Boost logo

Boost :

Subject: Re: [boost] [General] Always treat std::strings as UTF-8
From: Alexander Lamaison (awl03_at_[hidden])
Date: 2011-01-18 13:36:12


On Tue, 18 Jan 2011 19:46:41 +0200, Peter Dimov wrote:

> Dave Abrahams wrote:
>> At Tue, 18 Jan 2011 13:27:29 +0200,
>> Peter Dimov wrote:

> There's also the additional consideration of utf8_t's invariant. Does it
> require valid UTF-8? One possible specification of fopen might be:
>
> FILE* fopen( char const* name, char const* mode );
>
> The 'name' argument must be UTF-8 on Unicode-aware platforms and file
> systems such as Windows/NTFS and Mac OS X/HFS+. It can be an arbitrary byte
> sequence on encoding-agnostic platforms and file systems such as Linux and
> Solaris, but UTF-8 is recommended.
>
> On Windows, the UTF-8 sequence may be invalid due to the presence of UTF-16
> surrogates encoded as single code points, but such use is discouraged.

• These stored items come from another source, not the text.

Properties predicted by machine learning for possibly hypothetical materials.

Task: estimate the ML-r²SCAN result for orthorhombic Sn₃CoRe₂ (Cmmm).
Answer: absolute value of the spin polarization at E_F 0.4 %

Predictions of a model fitted to DFT for known or invented materials.

ML-GW (G0W0@r²SCAN) run on B2C3N3O14Sn4V4 (space group #9) finished: predicted bandgap = 1.85 eV
ML-r²SCAN+rVV10 with HSE06 band edges run on InSb(100) contacted by Cr(111) (remark: this method failed a lab check) finished: n-type Schottky barrier = -0.11 eV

SiSbF6 (space group R-3); ML-DFT-r2SCAN; electron effective mass 2.9 m_0
junction between Zn0.5625Mg0.4375S0.5Se0.5 and AlAs on a (110) GaAs substrate; ML-HSE06 + spin-orbit coupling (remark: this method failed a lab check); ΔE_c (AlAs relative to Zn0.5625Mg0.4375S0.5Se0.5) 0.06 eV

Are you saying this is how it should be or this is how it is? Because, on
Windows, 'name' certainly can't be UTF-8! The implementation takes 'name'
to be in the default local codepage, uses mbstowchar to up-convert it to a
UCS2 wchar_t string and delegates it to _wfopen (or similar - I'm doing
this from memory).

The up-conversion will turn multi-byte UTF-8 chars into gibberish. For
example fopen with 'name' being "שלום-سلام-pease-Мир.txt" creates a file
called "שלום-سلام-pease-Мир"

Alex

-- 
Easy SFTP for Windows Explorer (http://www.swish-sftp.org)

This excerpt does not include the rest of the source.